WHAT TO DO ▸
According to the meeting page, which attendee is marked as the chair?

TEXT UNDER STUDY ▸
Latest revision as of 15:18, 17 August 2020

The meeting time is 10:00am.

Connection Info:

You can connect using BlueJeans Video conferencing (ID: 253 300 597). (Click "Expand" to the right for details -->):

Meeting URL
 https://bluejeans.com/253300597?src=join_info

Meeting ID
253 300 597

Want to dial in from a phone?

Dial one of the following numbers:
+1.888.240.2560 (US Toll Free)
(see all numbers - https://www.bluejeans.com/premium-numbers)

Enter the meeting ID and passcode followed by #

Connecting from a room system?
Dial: bjn.vc or 199.48.152.152 and enter your meeting ID & passcode

Agenda:

  1. Previous meeting
  2. Announcements
  3. Graham's Project
  4. Ongoing Activities
  5. GUI for Calorimeter calibration scripts (Hall-D Request)
  6. Publications
  7. AOT



Minutes:

Attendees: David L.(chair), Carl T., Nathan B., Thomas B., Vardan G., Kishan R., Graham H.

RECORDS PROVIDED ▸
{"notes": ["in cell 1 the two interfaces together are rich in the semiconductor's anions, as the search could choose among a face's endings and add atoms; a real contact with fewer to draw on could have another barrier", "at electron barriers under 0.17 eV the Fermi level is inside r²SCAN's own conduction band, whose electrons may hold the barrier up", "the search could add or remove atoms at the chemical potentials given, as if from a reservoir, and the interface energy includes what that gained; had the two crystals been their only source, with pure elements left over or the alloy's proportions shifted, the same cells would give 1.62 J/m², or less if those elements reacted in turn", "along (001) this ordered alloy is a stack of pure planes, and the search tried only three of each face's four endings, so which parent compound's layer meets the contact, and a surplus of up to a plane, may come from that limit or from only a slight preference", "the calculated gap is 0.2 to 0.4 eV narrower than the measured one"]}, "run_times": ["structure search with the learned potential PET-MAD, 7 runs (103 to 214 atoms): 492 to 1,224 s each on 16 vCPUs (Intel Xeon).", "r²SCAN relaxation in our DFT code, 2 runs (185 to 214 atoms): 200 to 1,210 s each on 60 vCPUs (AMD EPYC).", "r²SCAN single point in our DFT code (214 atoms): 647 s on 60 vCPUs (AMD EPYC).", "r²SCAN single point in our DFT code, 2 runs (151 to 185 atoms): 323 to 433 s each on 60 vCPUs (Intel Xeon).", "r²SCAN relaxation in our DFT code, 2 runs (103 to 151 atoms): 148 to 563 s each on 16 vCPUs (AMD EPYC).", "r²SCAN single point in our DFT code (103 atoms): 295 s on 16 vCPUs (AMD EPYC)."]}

* * *

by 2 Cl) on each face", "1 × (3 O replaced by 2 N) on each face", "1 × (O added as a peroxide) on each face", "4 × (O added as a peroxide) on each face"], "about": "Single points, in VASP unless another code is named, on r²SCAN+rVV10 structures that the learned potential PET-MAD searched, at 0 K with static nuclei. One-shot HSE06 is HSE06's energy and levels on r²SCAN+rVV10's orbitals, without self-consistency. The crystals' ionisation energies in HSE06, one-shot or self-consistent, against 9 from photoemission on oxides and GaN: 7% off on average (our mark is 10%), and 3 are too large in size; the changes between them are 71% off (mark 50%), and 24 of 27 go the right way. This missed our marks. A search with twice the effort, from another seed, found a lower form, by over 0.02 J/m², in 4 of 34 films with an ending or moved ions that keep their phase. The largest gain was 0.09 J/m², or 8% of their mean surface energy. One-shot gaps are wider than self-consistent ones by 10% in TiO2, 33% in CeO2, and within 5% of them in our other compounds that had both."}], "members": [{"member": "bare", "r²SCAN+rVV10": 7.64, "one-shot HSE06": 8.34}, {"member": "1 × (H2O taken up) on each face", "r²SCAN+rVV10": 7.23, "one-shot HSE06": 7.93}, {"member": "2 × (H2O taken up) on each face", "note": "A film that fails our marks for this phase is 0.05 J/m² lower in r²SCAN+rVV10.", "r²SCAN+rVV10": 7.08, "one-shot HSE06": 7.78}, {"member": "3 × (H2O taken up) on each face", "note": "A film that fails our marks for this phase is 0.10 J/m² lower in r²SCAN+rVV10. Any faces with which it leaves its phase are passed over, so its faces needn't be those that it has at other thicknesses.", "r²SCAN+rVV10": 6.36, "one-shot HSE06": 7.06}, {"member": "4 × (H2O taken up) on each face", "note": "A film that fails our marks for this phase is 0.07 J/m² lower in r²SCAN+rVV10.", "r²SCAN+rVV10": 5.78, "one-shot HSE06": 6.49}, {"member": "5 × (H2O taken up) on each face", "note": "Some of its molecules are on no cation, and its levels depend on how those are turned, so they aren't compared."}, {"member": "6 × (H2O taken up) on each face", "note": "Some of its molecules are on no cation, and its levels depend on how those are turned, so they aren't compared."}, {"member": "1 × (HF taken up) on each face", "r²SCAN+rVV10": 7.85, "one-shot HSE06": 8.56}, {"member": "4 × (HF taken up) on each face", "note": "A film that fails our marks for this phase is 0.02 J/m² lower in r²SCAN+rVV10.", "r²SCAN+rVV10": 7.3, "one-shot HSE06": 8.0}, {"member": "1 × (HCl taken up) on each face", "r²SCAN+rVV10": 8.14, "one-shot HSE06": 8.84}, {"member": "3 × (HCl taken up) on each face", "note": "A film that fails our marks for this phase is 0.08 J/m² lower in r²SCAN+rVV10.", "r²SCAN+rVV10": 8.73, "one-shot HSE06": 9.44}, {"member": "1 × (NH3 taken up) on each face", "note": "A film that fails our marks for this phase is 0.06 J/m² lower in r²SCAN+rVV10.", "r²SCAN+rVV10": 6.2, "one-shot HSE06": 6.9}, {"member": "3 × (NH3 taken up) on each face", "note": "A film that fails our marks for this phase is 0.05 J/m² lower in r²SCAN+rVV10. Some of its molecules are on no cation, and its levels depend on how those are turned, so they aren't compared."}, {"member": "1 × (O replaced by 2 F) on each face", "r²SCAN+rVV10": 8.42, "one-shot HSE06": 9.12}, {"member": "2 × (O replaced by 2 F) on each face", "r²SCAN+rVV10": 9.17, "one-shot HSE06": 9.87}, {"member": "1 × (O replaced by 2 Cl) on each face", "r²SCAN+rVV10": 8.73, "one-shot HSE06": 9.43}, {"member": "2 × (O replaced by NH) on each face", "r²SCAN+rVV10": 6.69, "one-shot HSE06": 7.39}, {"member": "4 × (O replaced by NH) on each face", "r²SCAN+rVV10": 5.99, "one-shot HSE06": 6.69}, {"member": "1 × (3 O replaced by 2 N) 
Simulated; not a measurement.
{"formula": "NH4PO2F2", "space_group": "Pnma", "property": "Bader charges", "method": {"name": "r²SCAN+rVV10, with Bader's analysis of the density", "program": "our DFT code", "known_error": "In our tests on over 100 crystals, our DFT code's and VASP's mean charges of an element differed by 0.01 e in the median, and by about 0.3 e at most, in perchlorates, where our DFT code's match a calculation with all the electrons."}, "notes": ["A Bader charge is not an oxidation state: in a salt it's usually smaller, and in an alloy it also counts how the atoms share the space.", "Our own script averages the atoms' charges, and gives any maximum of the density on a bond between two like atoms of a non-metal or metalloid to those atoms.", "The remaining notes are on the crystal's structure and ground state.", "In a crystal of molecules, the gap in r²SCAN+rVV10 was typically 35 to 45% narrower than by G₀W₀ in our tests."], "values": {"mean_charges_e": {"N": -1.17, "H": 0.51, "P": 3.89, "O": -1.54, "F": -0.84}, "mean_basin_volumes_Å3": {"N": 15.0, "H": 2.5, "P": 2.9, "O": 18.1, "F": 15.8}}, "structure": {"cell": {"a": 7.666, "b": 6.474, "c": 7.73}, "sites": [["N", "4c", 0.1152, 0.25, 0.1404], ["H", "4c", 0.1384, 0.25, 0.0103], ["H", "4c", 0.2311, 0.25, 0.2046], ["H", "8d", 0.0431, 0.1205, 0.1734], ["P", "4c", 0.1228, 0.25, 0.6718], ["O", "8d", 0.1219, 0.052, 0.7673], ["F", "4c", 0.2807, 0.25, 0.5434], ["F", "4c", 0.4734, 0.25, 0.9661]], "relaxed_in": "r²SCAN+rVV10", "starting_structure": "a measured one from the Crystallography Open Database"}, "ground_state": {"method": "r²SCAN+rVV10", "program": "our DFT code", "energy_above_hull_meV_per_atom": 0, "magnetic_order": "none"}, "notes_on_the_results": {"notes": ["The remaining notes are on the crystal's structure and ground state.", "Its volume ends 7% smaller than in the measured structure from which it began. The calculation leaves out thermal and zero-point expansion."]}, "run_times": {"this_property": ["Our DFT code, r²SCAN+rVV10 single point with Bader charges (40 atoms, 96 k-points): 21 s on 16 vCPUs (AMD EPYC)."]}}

--

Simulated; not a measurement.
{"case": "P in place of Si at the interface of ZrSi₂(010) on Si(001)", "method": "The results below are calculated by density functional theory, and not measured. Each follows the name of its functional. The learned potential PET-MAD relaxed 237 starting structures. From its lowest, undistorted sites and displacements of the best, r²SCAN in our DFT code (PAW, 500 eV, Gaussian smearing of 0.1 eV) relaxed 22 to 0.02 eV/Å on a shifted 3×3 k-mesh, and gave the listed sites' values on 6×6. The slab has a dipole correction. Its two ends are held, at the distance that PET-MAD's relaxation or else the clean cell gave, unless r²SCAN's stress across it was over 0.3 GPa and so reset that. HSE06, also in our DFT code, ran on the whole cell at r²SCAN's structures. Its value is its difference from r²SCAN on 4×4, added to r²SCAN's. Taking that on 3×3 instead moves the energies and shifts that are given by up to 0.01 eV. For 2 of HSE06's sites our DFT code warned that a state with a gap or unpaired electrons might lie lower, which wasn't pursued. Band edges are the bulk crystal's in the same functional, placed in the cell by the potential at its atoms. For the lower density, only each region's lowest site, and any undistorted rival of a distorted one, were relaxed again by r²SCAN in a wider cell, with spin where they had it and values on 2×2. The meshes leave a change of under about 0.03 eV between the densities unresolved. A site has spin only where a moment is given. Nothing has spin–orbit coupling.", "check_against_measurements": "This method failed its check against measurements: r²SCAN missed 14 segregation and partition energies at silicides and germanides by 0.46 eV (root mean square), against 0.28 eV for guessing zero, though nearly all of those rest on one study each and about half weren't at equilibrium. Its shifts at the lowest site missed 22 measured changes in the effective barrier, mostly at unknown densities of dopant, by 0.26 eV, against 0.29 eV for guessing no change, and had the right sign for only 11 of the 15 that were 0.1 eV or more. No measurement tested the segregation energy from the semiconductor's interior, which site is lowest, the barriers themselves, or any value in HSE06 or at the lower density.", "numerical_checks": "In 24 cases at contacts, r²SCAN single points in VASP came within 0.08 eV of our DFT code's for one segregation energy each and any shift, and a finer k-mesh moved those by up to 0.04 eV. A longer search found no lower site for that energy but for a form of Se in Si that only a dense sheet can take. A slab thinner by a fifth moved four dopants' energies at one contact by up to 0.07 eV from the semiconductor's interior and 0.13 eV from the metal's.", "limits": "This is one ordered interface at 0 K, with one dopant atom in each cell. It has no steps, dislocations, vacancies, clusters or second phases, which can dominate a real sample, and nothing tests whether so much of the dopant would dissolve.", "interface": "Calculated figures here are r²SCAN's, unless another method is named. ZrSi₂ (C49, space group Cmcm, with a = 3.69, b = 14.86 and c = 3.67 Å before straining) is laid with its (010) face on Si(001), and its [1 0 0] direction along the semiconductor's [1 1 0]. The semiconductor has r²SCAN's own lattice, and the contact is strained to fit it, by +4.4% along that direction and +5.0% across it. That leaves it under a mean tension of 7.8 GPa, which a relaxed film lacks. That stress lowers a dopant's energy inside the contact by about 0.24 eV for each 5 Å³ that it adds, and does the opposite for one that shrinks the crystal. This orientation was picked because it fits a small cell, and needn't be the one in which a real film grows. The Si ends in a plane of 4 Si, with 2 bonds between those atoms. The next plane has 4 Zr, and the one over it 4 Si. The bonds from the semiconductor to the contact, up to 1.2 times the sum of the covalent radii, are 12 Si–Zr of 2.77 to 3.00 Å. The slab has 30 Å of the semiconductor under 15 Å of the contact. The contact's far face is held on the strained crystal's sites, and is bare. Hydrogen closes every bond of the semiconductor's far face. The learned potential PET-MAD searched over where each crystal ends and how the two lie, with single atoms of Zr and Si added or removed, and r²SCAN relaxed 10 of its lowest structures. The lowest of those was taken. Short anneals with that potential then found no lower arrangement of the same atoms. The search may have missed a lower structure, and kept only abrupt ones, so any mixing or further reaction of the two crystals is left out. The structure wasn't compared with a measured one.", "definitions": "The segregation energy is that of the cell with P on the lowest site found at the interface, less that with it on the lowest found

REPLY TO THE TASK ▸
David L.